Task item -> In the entries below, which lines run from the one containing "O 5.463 4.17 27.157" to the one containing "O 0.978 0.317 29.585"? Copy exactly those lines, ends included, and no others.

Records supplied ->
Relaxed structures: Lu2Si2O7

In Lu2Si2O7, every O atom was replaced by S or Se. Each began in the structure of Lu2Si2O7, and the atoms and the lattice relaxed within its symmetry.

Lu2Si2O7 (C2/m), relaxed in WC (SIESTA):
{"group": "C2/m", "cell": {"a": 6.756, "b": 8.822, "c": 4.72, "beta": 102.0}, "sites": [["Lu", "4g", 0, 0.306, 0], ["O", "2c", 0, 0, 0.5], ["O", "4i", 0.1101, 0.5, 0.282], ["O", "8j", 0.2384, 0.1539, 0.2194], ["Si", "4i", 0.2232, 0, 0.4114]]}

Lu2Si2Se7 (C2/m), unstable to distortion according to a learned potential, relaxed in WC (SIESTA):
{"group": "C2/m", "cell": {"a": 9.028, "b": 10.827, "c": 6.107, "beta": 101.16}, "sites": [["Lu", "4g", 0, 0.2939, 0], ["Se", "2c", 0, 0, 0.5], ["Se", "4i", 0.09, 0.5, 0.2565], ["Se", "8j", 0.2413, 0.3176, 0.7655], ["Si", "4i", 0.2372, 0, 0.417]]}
---
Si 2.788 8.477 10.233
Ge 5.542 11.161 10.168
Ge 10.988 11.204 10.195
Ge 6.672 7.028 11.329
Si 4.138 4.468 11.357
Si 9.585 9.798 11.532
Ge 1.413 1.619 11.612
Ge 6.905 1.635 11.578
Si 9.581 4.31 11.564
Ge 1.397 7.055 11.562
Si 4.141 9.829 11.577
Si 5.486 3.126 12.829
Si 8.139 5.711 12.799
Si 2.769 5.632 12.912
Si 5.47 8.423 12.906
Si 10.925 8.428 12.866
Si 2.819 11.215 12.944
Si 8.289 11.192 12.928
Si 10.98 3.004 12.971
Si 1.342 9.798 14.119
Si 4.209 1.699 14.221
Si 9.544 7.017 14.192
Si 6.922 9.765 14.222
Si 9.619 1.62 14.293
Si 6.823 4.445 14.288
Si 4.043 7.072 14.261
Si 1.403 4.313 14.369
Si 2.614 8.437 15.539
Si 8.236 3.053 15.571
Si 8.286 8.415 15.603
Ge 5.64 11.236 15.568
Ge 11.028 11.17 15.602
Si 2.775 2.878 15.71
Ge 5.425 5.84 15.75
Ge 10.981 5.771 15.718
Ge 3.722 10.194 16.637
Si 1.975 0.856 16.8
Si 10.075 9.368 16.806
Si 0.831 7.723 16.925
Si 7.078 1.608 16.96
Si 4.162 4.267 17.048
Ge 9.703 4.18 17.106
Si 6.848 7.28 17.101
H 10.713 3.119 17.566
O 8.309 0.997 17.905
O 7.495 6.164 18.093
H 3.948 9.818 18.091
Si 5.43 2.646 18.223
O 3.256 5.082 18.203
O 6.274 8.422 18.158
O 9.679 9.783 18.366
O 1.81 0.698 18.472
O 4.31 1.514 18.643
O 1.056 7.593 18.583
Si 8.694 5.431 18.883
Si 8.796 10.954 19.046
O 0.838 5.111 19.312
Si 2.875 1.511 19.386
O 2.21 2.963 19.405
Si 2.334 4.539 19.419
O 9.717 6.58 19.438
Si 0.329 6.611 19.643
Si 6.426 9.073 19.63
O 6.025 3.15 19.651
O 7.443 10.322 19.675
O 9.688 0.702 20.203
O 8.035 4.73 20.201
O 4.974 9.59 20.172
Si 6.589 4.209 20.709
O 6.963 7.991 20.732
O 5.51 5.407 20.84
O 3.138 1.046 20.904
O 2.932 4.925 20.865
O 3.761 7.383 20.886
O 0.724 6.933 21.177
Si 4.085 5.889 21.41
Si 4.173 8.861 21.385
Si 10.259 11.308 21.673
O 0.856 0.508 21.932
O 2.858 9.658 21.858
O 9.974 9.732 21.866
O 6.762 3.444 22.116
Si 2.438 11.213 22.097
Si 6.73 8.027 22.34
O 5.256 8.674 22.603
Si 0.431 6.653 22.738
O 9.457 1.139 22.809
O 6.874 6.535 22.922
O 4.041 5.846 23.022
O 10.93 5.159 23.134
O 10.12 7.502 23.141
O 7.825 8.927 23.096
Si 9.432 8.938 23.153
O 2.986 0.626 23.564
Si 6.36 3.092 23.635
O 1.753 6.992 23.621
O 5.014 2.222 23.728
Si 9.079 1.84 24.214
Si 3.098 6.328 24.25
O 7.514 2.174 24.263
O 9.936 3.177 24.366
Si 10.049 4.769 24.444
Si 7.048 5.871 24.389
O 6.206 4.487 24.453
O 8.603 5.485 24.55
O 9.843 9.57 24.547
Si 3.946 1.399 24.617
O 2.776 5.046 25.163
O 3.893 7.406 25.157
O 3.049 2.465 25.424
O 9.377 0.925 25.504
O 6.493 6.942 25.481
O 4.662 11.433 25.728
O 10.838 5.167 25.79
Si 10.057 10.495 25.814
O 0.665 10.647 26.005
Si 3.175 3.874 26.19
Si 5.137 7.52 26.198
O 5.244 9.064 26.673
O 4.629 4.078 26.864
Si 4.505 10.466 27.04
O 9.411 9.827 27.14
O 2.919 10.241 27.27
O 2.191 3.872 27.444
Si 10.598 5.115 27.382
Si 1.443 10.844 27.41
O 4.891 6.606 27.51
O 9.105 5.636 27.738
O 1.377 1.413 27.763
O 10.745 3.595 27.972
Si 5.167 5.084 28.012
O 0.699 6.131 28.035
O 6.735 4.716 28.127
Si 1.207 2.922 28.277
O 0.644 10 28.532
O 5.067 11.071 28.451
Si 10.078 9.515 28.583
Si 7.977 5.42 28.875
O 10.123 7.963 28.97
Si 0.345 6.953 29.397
--
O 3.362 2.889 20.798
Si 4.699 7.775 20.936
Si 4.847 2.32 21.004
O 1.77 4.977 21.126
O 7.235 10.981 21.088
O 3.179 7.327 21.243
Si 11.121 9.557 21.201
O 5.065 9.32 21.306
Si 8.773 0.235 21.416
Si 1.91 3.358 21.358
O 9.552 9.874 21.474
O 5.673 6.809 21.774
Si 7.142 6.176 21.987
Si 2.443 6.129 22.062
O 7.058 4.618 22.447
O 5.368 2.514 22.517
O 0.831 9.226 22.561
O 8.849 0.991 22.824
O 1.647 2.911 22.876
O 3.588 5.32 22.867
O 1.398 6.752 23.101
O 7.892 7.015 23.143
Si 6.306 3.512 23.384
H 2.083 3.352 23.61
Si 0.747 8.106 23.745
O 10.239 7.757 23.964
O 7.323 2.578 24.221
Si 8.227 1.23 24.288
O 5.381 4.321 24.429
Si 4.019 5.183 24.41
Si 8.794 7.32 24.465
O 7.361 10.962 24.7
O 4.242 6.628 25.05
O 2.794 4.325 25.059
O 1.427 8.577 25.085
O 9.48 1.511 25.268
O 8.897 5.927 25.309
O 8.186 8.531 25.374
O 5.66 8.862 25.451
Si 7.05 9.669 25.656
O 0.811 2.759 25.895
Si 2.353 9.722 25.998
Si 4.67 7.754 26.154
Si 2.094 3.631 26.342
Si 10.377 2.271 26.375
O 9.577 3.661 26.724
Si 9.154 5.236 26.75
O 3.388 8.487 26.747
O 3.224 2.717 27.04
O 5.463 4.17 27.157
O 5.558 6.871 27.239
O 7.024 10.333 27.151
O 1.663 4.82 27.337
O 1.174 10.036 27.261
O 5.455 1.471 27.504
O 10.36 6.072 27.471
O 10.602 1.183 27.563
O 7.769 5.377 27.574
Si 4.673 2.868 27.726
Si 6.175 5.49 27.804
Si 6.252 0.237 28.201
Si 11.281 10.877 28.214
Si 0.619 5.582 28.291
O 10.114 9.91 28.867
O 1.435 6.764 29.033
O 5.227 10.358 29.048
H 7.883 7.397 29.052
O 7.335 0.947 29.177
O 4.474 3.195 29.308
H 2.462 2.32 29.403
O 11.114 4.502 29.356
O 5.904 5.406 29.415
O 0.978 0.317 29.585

Response for this exercise ->
O 5.463 4.17 27.157
O 5.558 6.871 27.239
O 7.024 10.333 27.151
O 1.663 4.82 27.337
O 1.174 10.036 27.261
O 5.455 1.471 27.504
O 10.36 6.072 27.471
O 10.602 1.183 27.563
O 7.769 5.377 27.574
Si 4.673 2.868 27.726
Si 6.175 5.49 27.804
Si 6.252 0.237 28.201
Si 11.281 10.877 28.214
Si 0.619 5.582 28.291
O 10.114 9.91 28.867
O 1.435 6.764 29.033
O 5.227 10.358 29.048
H 7.883 7.397 29.052
O 7.335 0.947 29.177
O 4.474 3.195 29.308
H 2.462 2.32 29.403
O 11.114 4.502 29.356
O 5.904 5.406 29.415
O 0.978 0.317 29.585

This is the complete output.